Large American education corporations, such as the Apollo Group, whose alleged predatory practices the Barack Obama administration tried and failed to put a stop to, could operate in Europe and insist on the equal treatment principle as well, demanding the same subsidies as local public universities.

This is endemic in the US where poor quality for-profit universities receive a quarter of state funds for education while only a tenth of American students attend such institutions. Portfolio manager Steve Eisman estimates that just 9% of these private universities’ revenue is put back into education and sometimes more than half of students drop out every year.

Profit-oriented businesses

To secure quality in the recognition and accreditation of degrees and institutions is a core component of a university’s role in society.

The danger is that even if public education is excluded from the free trade negotiations, in a deregulated public sector, university administrations would be forced to act more and more like profit-oriented businesses, treating students as customers and foreign students as cash cows for tuition fees, speculating on properties or entering the stock exchange.
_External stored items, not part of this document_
Compound & Space group & Case & Theory & Remark & Result & experiment \\
\hline
barium monosilicide & No. 63 & - & PBEsol & - & electronic DOS in a window of about ±0.2 eV centered on the Fermi energy 0.362 states/eV per atom & - \\
Ni5GeSi & P4/mmm & - & r2SCAN+rVV10 & - & electronic DOS in a window of about ±0.2 eV centered on the Fermi energy 0.255 states/eV per atom & - \\
Ga$_3$AlN$_2$As$_2$ & No. 160 & at the lattice parameters of Ga$_3$AlN$_2$P$_2$ & PBEsol & - & electronic DOS in a window of about ±0.2 eV centered on the Fermi energy 0.136 states/eV per atom & - \\
rhombohedral lanthanum iron oxide & No. 167 & biaxially strained by +2.4% in the (0001) plane & PBEsol & - & electronic DOS in a window of about ±0.2 eV centered on the Fermi energy 0.542 states/eV per atom; spin polarization near the Fermi level -64.47 %; largest on-site spin moment 2.662 μB & unstrained LaFeO3 (orthorhombic perovskite, Pnma): ordered moment = 3.9 μB (for Fe) \\
SrPbCu$_2$O$_2$Se$_2$ & No. 156 & - & LDA & - & electronic DOS in a window of about ±0.2 eV centered on the Fermi energy 0.804 states/eV per atom & - \\
Zr$_2$Ir & No. 139 & - & PBEsol & - & electronic DOS in a window of about ±0.2 eV centered on the Fermi energy 0.696 states/eV per atom; average electron speed at the Fermi level 4.061 10⁵ m/s; ħω_p (directional average) 4.352 eV; in-plane Drude plasma frequency 4.244 eV; Drude plasma frequency for light polarized along c 4.560 eV; bulk resistivity × MFP, directional mean 11.55 10⁻¹⁶ Ω m² & - \\
WRu & P42/mmc & - & HSE06 & - & electronic DOS in a window of about ±0.2 eV centered on the Fermi energy 0.736 states/eV per atom & - \\
ZnPb2SnTe4 & P2/m & - & r2SCAN & - & electronic DOS in a window of about ±0.2 eV centered on the Fermi energy 0.117 states/eV per atom & - \\
Sb$_2$CrO$_2$S$_3$ & No. 139 & - & LDA & - & electronic DOS in a window of about ±0.2 eV centered on the Fermi energy 0.573 states/eV per atom; spin polarization near the Fermi level 28.58 %; largest on-site spin moment 3.012 μB & - \\
BaPdZn$_2$ & No. 166 & biaxially strained by +3.6% in the (0001) plane & optB88-vdW & - & electronic DOS in a window of about ±0.2 eV centered on the Fermi energy 0.535 states/eV per atom; average electron speed at the Fermi level 5.464 10⁵ m/s; strain energy 23.59 meV per atom; average in-plane normal stress (+ tensile, − compressive) 4.263 GPa & - \\
PdNiIn & P4/nmm & on the lattice of PdNiGe & HSE06 & - & electronic DOS in a window of about ±0.2 eV centered on the Fermi energy 0.404 states/eV per atom & - \\
Ni4SiAs3 & P-6m2 & - & PBEsol & - & electronic DOS in a window of about ±0.2 eV centered on the Fermi energy 0.482 states/eV per atom; G$_{Hill}$ 57.30 GPa; aggregate Young's modulus Y (VRH) 153.8 GPa; C$_{11}$ 220.0 GPa; C$_{12}$ 145.7 GPa; C$_{13}$ 120.0 GPa & - \\
AgCu$_6$Ge & No. 187 & - & LDA & - & electronic DOS in a window of about ±0.2 eV centered on the Fermi energy 0.304 states/eV per atom & - \\
CoNi$_2$Mn & No. 166 & - & rev-vdW-DF2 & - & electronic DOS in a window of about ±0.2 eV centered on the Fermi energy 1.653 states/eV per atom; average electron speed at the Fermi level 2.034 10⁵ m/s; spin polarization near the Fermi level -17.94 %; largest on-site spin moment 2.166 μB & - \\
La3In2Ga & P-3m1 & -1.5% uniaxial strain along [11-20] & PBEsol & - & electronic DOS in a window of about ±0.2 eV centered on the Fermi energy 0.633 states/eV per atom; strain energy 1.135 meV per atom; σ (uniaxial, tension positive) -0.806 GPa & - \\
Li$_2$BaMg$_2$Ga$_2$ & No. 166 & at the lattice parameters of Li$_2$BaMg$_2$Si$_2$ & PBEsol & - & electronic DOS in a window of about ±0.2 eV centered on the Fermi energy 0.685 states/eV per atom & - \\
Ba$_2$IrNi & No. 160 & - & optB88-vdW & - & electronic DOS in a window of about ±0.2 eV centered on the Fermi energy 0.754 states/eV per atom; average electron speed at the Fermi level 2.567 10⁵ m/s; largest on-site spin moment 0.000 μB & - \\
Mg2CdN2 & I4/mmm & - & r2SCAN & - & electronic DOS in a window of about ±0.2 eV centered on the Fermi energy 0.143 states/eV per atom & - \\
V$_5$In & No. 65 & at the lattice parameters of V$_5$Al & HSE06 & - & electronic DOS in a window of about ±0.2 eV centered on the Fermi energy 0.534 states/eV per atom & - \\
CaLa$_2$Te$_3$ & No. 164 & shear strain of +5.4% between the [0001] and [1-100] directions & HSE06 & - & electronic DOS in a window of about ±0.2 eV centered on the Fermi energy 0.316 states/eV per atom; strain energy 12.99 meV per atom; shear component of the stress tensor 2.357 GPa & - \\
Ga$_3$Al & No. 221 & - & PBEsol & - & electronic DOS in a window of about ±0.2 eV centered on the Fermi energy 0.421 states/eV per atom; ħω_p (directional average) 12.17 eV; bulk resistivity × MFP, directional mean 5.310 10⁻¹⁶ Ω m² & - \\
Ta$_2$Rh$_2$In & No. 139 & - & vdW-DF-cx & - & electronic DOS in a window of about ±0.2 eV centered on the Fermi energy 0.717 states/eV per atom & - \\
TaRuCo & No. 194 & +3% axial strain along [0001] at fixed cross-section & PBEsol & - & electronic DOS in a window of about ±0.2 eV centered on the Fermi energy 0.671 states/eV per atom; strain energy 16.99 meV per atom; σ (uniaxial, tension positive) 12.96 GPa & - \\
VRh & No. 65 & - & WC & - & electronic DOS in a window of about ±0.2 eV centered on the Fermi energy 0.845 states/eV per atom; average electron speed at the Fermi level 2.694 10⁵ m/s & - \\
CsInBr$_3$ & No. 225 & at the lattice parameters of CsInCl$_3$ & r2SCAN & doubtful: the cell isn't fully relaxed & electronic DOS in a window of about ±0.2 eV centered on the Fermi energy 0.169 states/eV per atom & - \\
MgNiTh$_2$N$_4$ & No. 25 & shear strain of +4.5% between the [001] and [100] directions & mTASK & - & electronic DOS in a window of about ±0.2 eV centered on the Fermi energy 0.144 states/eV per atom & - \\
TiCr$_5$Ga$_2$ & No. 115 & - & PBEsol & - & electronic DOS in a window of about ±0.2 eV centered on the Fermi energy 0.786 states/eV per atom; G$_{Hill}$ 93.09 GPa; aggregate Young's modulus Y (VRH) 243.7 GPa; C$_{11}$ 377.6 GPa; C$_{12}$ 103.9 GPa; C$_{13}$ 151.6 GPa & - \\
Ti$_3$TaZn$_2$ & No. 164 & at the lattice parameters of Ti$_3$TaSn$_2$ & rev-vdW-DF2 & - & electronic DOS in a window of about ±0.2 eV centered on the Fermi energy 1.492 states/eV per atom & - \\
Mn$_6$AlGaN$_2$ & No. 225 & - & optB88-vdW & - & electronic DOS in a window of about ±0.2 eV centered on the Fermi energy 0.698 states/eV per atom; spin polarization near the Fermi level -29.66 %; largest on-site spin moment 0.997 μB & - \\
HfTe & No. 187 & - & LDA & - & electronic DOS in a window of about ±0.2 eV centered on the Fermi energy 0.117 states/eV per atom & - \\
V$_2$WSi$_2$ & No. 127 & - & LDA & doubtful: the average over energy may be far from the value at the Fermi level itself, and can even change the other way & electronic DOS in a window of about ±0.2 eV centered on the Fermi energy 0.834 states/eV per atom & - \\
HgInSe & No. 187 & at the lattice parameters of HgAlSe & r2SCAN & - & electronic DOS in a window of about ±0.2 eV centered on the Fermi energy 0.099 states/eV per atom & - \\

This is not merely dystopian speculation: the University of Perugia, Italy, in partnership with the UniCredit Bank is already offering credit cards to students and has installed ATMs around campus; through property speculation, the University of Amsterdam has racked up debts of almost half a billion euros and since 2015 the Free University of Brussels has been the first market-listed university in Europe.

Together with teaching, university research is coming under fire. The vice-president for research at the Beuth University of Applied Sciences in Berlin, Sebastian von Klinski, warns that research cooperation and contract research are already controversial under EU law, be it the clarification of copyright laws, liability or the general exploitation of patents.

The inclusion of American research would compound the issue: “That can definitely get more complicated and also more cost intensive, if the focus there has to be expanded.”

All of these problems would be caused in the first place or intensified by the free trade agreements. As has been illustrated, it is clearly nowhere near sufficient that universities are only demanding education be excluded in the treaties. Unless TTIP, CETA and TiSA are abandoned altogether, in a liberalised public sector, education will find itself struggling to keep its head above water as the tide of the market rises.